**The problem**
Restate word for word the lines of the data below, from the first through the one that has "0.225 states/eV per atom.".
Start of Data section
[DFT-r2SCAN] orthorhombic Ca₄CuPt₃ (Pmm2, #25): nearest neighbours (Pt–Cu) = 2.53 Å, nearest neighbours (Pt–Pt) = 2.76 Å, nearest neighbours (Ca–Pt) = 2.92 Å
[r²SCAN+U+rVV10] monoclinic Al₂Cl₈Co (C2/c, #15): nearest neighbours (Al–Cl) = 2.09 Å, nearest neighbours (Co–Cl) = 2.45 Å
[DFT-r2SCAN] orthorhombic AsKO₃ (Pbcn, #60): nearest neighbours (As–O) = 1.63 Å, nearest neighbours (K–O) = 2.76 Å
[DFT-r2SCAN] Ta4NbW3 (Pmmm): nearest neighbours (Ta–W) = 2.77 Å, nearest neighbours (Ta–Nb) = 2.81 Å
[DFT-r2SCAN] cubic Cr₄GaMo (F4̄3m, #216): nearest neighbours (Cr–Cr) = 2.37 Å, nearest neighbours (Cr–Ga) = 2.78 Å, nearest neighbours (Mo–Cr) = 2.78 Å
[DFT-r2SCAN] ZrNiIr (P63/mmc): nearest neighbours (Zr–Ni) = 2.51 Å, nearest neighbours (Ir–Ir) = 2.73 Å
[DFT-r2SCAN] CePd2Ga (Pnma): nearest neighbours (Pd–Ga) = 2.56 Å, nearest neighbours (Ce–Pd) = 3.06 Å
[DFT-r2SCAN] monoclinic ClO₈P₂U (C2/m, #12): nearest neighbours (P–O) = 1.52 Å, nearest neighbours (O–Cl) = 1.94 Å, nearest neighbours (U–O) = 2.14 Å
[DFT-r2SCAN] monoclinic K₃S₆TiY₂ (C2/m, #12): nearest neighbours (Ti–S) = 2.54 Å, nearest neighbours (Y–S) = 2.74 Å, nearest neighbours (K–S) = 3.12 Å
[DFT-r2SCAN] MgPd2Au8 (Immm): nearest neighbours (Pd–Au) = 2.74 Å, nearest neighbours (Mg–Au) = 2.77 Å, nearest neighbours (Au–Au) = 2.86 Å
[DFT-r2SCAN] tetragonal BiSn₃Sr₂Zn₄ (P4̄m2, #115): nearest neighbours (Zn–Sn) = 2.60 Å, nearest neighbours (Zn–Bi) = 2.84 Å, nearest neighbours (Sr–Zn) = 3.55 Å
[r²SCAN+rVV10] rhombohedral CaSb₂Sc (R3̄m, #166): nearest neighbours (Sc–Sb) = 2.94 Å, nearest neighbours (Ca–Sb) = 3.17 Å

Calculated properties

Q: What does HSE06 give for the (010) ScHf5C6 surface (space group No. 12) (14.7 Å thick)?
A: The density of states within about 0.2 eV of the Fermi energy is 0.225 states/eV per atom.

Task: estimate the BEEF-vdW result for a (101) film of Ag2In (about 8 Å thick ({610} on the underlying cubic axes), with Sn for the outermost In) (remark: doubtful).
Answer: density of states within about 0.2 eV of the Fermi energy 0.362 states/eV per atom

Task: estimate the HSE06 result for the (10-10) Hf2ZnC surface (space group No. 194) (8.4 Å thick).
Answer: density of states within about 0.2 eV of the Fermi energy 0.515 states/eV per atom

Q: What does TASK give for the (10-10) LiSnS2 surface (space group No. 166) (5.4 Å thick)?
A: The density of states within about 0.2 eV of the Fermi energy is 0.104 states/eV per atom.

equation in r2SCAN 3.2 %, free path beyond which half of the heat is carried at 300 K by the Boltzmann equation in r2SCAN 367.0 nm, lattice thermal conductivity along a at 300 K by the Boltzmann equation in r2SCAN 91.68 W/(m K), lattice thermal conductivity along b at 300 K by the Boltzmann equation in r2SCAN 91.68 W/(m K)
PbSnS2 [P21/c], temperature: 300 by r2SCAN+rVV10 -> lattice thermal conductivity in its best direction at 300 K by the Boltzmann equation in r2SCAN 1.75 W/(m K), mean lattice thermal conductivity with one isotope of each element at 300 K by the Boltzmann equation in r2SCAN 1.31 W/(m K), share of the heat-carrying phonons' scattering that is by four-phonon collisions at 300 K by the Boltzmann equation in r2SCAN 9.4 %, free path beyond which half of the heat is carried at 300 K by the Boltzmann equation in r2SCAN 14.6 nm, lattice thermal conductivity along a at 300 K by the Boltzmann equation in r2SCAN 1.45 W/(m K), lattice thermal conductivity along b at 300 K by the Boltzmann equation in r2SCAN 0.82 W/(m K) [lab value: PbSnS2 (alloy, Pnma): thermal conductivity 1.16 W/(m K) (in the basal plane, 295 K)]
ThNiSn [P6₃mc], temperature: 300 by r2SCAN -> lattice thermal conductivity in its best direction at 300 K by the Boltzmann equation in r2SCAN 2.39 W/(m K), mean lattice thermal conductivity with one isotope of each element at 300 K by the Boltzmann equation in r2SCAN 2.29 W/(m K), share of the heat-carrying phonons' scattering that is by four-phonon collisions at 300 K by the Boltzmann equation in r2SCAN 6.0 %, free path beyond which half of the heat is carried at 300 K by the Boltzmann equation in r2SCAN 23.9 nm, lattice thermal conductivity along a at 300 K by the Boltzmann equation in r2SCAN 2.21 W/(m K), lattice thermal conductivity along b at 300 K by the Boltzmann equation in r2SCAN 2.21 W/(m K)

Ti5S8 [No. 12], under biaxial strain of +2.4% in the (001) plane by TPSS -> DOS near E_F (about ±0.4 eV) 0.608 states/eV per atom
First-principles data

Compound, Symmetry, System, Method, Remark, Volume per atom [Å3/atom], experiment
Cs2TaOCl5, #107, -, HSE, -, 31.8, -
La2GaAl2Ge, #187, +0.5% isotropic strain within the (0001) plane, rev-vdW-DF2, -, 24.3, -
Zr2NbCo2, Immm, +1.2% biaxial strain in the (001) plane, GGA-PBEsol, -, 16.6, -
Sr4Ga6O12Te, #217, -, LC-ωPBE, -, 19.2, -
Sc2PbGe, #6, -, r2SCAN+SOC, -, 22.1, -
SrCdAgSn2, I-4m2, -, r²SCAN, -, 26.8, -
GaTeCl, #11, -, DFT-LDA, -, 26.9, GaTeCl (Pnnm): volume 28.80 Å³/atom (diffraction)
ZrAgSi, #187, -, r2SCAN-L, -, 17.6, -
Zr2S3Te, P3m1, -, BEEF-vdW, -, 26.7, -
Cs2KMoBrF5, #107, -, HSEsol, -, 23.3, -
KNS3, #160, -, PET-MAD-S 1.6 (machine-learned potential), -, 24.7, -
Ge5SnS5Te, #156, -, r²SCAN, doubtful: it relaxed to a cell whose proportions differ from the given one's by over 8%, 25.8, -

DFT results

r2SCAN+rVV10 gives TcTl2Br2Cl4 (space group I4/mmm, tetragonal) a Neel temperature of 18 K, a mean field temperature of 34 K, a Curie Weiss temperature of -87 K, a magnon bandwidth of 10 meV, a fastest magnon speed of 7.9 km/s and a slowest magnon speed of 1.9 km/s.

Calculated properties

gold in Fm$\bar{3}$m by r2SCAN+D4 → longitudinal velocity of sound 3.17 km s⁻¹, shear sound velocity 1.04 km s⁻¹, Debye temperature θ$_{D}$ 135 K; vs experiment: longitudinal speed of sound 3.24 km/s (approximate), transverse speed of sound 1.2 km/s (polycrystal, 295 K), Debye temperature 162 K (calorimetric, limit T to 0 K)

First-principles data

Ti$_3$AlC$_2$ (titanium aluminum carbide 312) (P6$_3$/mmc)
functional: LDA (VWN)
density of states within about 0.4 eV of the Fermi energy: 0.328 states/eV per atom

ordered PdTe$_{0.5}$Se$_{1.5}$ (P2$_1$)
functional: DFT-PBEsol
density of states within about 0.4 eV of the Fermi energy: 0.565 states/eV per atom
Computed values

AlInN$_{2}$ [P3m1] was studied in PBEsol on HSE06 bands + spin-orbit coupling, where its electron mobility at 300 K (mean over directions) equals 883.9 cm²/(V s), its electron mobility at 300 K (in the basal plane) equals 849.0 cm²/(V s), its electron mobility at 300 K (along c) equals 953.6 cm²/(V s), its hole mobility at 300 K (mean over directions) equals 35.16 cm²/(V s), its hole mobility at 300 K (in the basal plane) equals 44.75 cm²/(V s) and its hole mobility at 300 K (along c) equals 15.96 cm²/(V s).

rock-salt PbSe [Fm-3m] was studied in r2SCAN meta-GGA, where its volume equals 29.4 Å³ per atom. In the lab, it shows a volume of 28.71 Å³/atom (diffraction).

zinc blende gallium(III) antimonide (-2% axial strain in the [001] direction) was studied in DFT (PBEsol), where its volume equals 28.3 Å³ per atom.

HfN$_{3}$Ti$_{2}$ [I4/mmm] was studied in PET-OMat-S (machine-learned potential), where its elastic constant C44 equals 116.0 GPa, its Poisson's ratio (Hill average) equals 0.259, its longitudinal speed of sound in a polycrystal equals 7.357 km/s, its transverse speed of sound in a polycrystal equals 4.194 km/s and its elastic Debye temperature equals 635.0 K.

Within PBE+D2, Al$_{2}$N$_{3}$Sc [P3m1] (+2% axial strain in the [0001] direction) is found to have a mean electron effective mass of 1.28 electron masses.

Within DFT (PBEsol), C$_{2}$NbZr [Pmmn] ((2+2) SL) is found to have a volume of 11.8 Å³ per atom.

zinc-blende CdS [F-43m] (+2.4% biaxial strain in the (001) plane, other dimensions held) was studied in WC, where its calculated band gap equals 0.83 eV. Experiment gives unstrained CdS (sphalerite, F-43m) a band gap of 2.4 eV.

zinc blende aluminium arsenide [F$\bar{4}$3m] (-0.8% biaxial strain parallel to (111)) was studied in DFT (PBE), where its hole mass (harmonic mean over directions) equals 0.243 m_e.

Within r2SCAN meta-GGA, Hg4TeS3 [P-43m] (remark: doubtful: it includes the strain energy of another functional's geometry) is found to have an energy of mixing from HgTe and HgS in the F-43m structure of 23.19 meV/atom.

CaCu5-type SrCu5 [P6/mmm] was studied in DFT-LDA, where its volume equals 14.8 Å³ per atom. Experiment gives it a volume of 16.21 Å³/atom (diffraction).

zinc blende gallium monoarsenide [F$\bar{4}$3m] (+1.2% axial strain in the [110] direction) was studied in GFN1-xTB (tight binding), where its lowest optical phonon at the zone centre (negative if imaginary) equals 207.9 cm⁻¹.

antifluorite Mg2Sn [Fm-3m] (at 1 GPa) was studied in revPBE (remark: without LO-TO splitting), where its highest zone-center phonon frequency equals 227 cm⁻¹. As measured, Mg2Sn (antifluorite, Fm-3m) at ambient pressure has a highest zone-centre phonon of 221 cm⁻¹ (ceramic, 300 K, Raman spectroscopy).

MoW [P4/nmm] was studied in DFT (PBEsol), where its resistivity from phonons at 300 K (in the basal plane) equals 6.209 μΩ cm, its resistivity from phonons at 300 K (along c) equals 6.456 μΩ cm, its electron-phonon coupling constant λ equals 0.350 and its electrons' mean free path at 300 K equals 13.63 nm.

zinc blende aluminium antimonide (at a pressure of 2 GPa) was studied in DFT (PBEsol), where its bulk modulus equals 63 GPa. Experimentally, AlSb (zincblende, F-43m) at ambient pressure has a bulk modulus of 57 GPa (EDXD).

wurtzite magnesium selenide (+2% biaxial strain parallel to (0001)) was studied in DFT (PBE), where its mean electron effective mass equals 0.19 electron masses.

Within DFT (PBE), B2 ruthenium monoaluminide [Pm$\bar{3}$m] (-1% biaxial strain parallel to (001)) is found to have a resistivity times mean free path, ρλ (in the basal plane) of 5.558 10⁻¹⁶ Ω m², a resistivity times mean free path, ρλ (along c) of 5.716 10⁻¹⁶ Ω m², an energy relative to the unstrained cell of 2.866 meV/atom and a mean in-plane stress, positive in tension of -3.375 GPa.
End of Data section
**Finished task**
[DFT-r2SCAN] orthorhombic Ca₄CuPt₃ (Pmm2, #25): nearest neighbours (Pt–Cu) = 2.53 Å, nearest neighbours (Pt–Pt) = 2.76 Å, nearest neighbours (Ca–Pt) = 2.92 Å
[r²SCAN+U+rVV10] monoclinic Al₂Cl₈Co (C2/c, #15): nearest neighbours (Al–Cl) = 2.09 Å, nearest neighbours (Co–Cl) = 2.45 Å
[DFT-r2SCAN] orthorhombic AsKO₃ (Pbcn, #60): nearest neighbours (As–O) = 1.63 Å, nearest neighbours (K–O) = 2.76 Å
[DFT-r2SCAN] Ta4NbW3 (Pmmm): nearest neighbours (Ta–W) = 2.77 Å, nearest neighbours (Ta–Nb) = 2.81 Å
[DFT-r2SCAN] cubic Cr₄GaMo (F4̄3m, #216): nearest neighbours (Cr–Cr) = 2.37 Å, nearest neighbours (Cr–Ga) = 2.78 Å, nearest neighbours (Mo–Cr) = 2.78 Å
[DFT-r2SCAN] ZrNiIr (P63/mmc): nearest neighbours (Zr–Ni) = 2.51 Å, nearest neighbours (Ir–Ir) = 2.73 Å
[DFT-r2SCAN] CePd2Ga (Pnma): nearest neighbours (Pd–Ga) = 2.56 Å, nearest neighbours (Ce–Pd) = 3.06 Å
[DFT-r2SCAN] monoclinic ClO₈P₂U (C2/m, #12): nearest neighbours (P–O) = 1.52 Å, nearest neighbours (O–Cl) = 1.94 Å, nearest neighbours (U–O) = 2.14 Å
[DFT-r2SCAN] monoclinic K₃S₆TiY₂ (C2/m, #12): nearest neighbours (Ti–S) = 2.54 Å, nearest neighbours (Y–S) = 2.74 Å, nearest neighbours (K–S) = 3.12 Å
[DFT-r2SCAN] MgPd2Au8 (Immm): nearest neighbours (Pd–Au) = 2.74 Å, nearest neighbours (Mg–Au) = 2.77 Å, nearest neighbours (Au–Au) = 2.86 Å
[DFT-r2SCAN] tetragonal BiSn₃Sr₂Zn₄ (P4̄m2, #115): nearest neighbours (Zn–Sn) = 2.60 Å, nearest neighbours (Zn–Bi) = 2.84 Å, nearest neighbours (Sr–Zn) = 3.55 Å
[r²SCAN+rVV10] rhombohedral CaSb₂Sc (R3̄m, #166): nearest neighbours (Sc–Sb) = 2.94 Å, nearest neighbours (Ca–Sb) = 3.17 Å

Calculated properties

Q: What does HSE06 give for the (010) ScHf5C6 surface (space group No. 12) (14.7 Å thick)?
A: The density of states within about 0.2 eV of the Fermi energy is 0.225 states/eV per atom.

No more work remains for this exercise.